A recovery mission was organized. A team of seven Forest Rangers and State Troopers, led by an airplane circling above, made their way through a forest “never before penetrated,” to quote one of the rangers. The Syracuse Post Standard described it thusly: “The dense underbrush was so thick that the progress of the ground party could not be followed from the air, and after reaching the top of the ridge, the searchers had to appeal for compass directions by radio on three occasions. Directed to build smudge fires so that their position could be located by McLane and Petty, the rangers received their directions from the plane thru Ranger John Hickey of Keene, who finally guided the party to within 300 feet of the wreckage by compass.”

What is remarkable about this story is not only that a wilderness dense enough to hide the wreckage of a C-46 could remain essentially unexplored in the most populous state in the nation well into the middle of the 20th century. What is just as remarkable is how long it took to rediscover the wreckage. Military plane crashes in World War II were routinely classified, including this one, therefore specific details of its location were not revealed. Perhaps a few locals or stray hunters came upon it over the years, but there is no record of anyone visiting the crash site again until it was found by members of the Caterpillar Club, a Syracuse pilots’ club (whose membership qualification is to have parachuted out of a stricken aircraft!). Their desire to find the plane and place a plaque memorializing the crew finally paid off on their fifth attempt, in May of 1997, fifty-three years later. [For a fuller account of the C-46 crash and rediscovery, the Caterpillar Club has a very informative website; the Almanack published A Short History of Adirondack Aircraft Crashes in 2009.]

Intrigued by the story of a lost plane wreck that sounded like it could have come out of an Indiana Jones adventure, Amy and the boys joined me in an attempt to find the crash site ourselves in 2005. To make a long story short, we failed. This part of the Central Adirondacks is not as well known or lauded as the High Peaks, but the higher parts of it are comparably dramatic, with a lot of vertical and a profusion of ridges, gullies and streams. It is also considerably more remote and less traveled than most of the High Peaks wilderness. We gave it a game try but ran out of time before we could figure it out.

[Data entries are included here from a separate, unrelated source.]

First-principles data

crystal, space group, system, measured, method, remark, result
orthorhombic YAuOS, Cmme, -, -, GW (G0W0@HSE06), -, calculated lowest direct bandgap 1.017 eV
monoclinic PdSnSeS₂, C2/m, -, -, HSE06, -, calculated lowest direct bandgap 2.255 eV
CdPSeS2, C2/m, -, -, HSE06+D3, -, calculated lowest direct bandgap 3.109 eV
rhombohedral CdBi₂PbO₆, R3, -, -, ωB97X, -, calculated lowest direct bandgap 7.767 eV
CuInSe2, P-4m2, -, CuInSe2 (I-42d): band gap 1.05 eV (optical absorption), HSE06, -, calculated lowest direct bandgap 0.691 eV
monoclinic K₂Na₂SnO₄, C2/m, -, -, HSE06, -, calculated lowest direct bandgap 2.720 eV
rhombohedral Sb₃Ga₂As₅, R3m, -, -, r2SCAN, doubtful: it relaxed to a cell whose proportions differ from the given one's by over 8%, calculated lowest direct bandgap 0.365 eV
CuAgHgSnSe4, I-4, -, -, HSE06, -, calculated lowest direct bandgap 0.249 eV
monoclinic Ba₂SrPbSe₄, P2/m, ε_biax = +0.75% in the (001) plane, -, HSE06, -, calculated lowest direct bandgap 2.936 eV
tetragonal Rb₂MgSiO₄, I4̄2m, -, -, mBJ, -, calculated lowest direct bandgap 6.070 eV
monoclinic AuAsO₂, P2₁/m, ε_biax = -0.8% in the (001) plane, -, HSE06, -, calculated lowest direct bandgap 2.762 eV
rhombohedral Pb₄ZnS₃Se₂, R3m, -, -, AM05, -, calculated lowest direct bandgap 0.346 eV
In5AlP4As2, P3m1, -, -, r2SCAN+D3(BJ), -, calculated lowest direct bandgap 0.992 eV
tetragonal Li₂BaAsP, I4mm, -, -, HSE06, -, calculated lowest direct bandgap 1.040 eV
rhombohedral Ba₄SrTe₅, R3̄m, uniaxial strain ε = +1.2% along [0001], -, HSE06, -, calculated lowest direct bandgap 2.782 eV; E(ε) − E(0) 0.647 meV per atom; uniaxial stress σ (positive in tension) 0.413 GPa
cubic Zn₄OTe₃, P4̄3m, ε_biax = +1.5% in the (001) plane, -, HSE06, doubtful, calculated lowest direct bandgap 0.476 eV
orthorhombic Ge₂N₂O, Cmc2₁, ε_biax = +1.6% in the (001) plane, -, DD-RSH-CAM, -, calculated lowest direct bandgap 5.613 eV
tetragonal AgAlCl₄, I4̄, -, -, HSE06, -, calculated lowest direct bandgap 5.508 eV
rutile PbO₂, -, ε_biax = -1.2% in the (100) plane, -, QSGW, "doubtful: the step to a band edge, which was taken from another method's bands, may not hold here", calculated lowest direct bandgap 0.811 eV
MgCdZnS3, P3m1, -2.4% biaxial strain in the (0001) plane, -, HSE06, -, calculated lowest direct bandgap 2.677 eV
hexagonal LiAgSe, P6₃/mmc, -, -, N12-SX, -, calculated lowest direct bandgap 0.523 eV
rhombohedral LaIrH₆, R3̄m, -, -, HSE06, -, calculated lowest direct bandgap 4.053 eV
rhombohedral Mg₂Zn₅Se₇, R3m, -, -, HSE06, -, calculated lowest direct bandgap 2.587 eV
orthorhombic Rb₂K₃AuO₂Te, Pmm2, -, -, r2SCAN+D4, -, calculated lowest direct bandgap 1.584 eV
trigonal CdZn₃Se₃Te, P3m1, uniaxial strain ε = +1.5% along [112̄0], -, HSE06, -, calculated lowest direct bandgap 0.685 eV; E(ε) − E(0) 1.082 meV per atom; uniaxial stress σ (positive in tension) 0.882 GPa
monoclinic SiAs, C2/m, -, "band gap 1.45 eV (powder, diffuse reflectance)", rev-vdW-DF2, -, calculated lowest direct bandgap 0.995 eV
rhombohedral NaYIn₂I₆, R3, -, -, mTASK, -, calculated lowest direct bandgap 4.207 eV
monoclinic Cs₃RbLi₂P₂, Pm, uniaxial strain ε = -1.5% along [100], -, HSE06, -, calculated lowest direct bandgap 1.612 eV
wurtzite MgSe, P6₃mc, ε_biax = +1% in the (0001) plane, "unstrained MgSe (zinc blende, F-43m): band gap 4.05 eV (300 K)", HSE06, -, calculated lowest direct bandgap 3.521 eV
zinc-blende GaN, -, ε_biax = -1.6% in the (001) plane, "unstrained GaN (β, F-43m): band gap 3.23 eV (300 K, direct)", rMS-RPBEl, -, calculated lowest direct bandgap 1.718 eV
zinc-blende BeO, -, -, "BeO (wurtzite, P63mc): band gap 10.6 eV", HSE06, -, calculated lowest direct bandgap 9.531 eV
monoclinic Sr₂SiF₈, C2/m, uniaxial strain ε = +3% along [001], -, r2SCANh, -, calculated lowest direct bandgap 8.568 eV; E(ε) − E(0) 4.322 meV per atom; uniaxial stress σ (positive in tension) 3.202 GPa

Our failure was caused by just the sort of bifurcation found below Lost Brook Tract. We had successfully made our way into the general vicinity of the crash and established a base camp but the next day was mostly consumed by a mistaken ascent of the wrong ridge, divided from the right one at the critical point by a tiny stream flow too small to have cared about. By the time we corrected our mistake and worked our way high enough to be near the wreckage daylight was running out. Given that we were in a very a dense forest a good two miles from our base camp I brilliantly concluded that it was time to give up.

I had deployed Amy and our three teenagers in a grid search, each with their own whistle and distinctive signal pattern to make. The kids had been instructed to use their whistles every couple of minutes and be sure they could hear my reply in return. Sure enough the signals of two of them had faded away. I must say that at that moment the imposing feeling of utter wilderness with its attendant risks was quite powerful.

More than a little concerned, I blew the return signal hard enough to cause an aneurism. Thankfully that got everyone back and we made our way down having only the discovery of a stray piece of weathered sheet metal to show for our numerous scratches and bug bites. I came out of our adventure with a new-found respect for the difficulty of counting on any ridgeline to be obvious. But I also came out of it with an increased hunger for the feel of being in the middle of nowhere and not being quite certain where “nowhere” was. Little did I know that in a few years I would be back in related territory, this time as a land owner.

Looking up the ridge toward Lost Brook Tract, I allowed myself to imagine taking the wrong route and having to extricate myself from being completely lost. The remembrance of searching for the C-46 ridge came to me and I relived the feel of it with a sense of pleasure hard to put into words.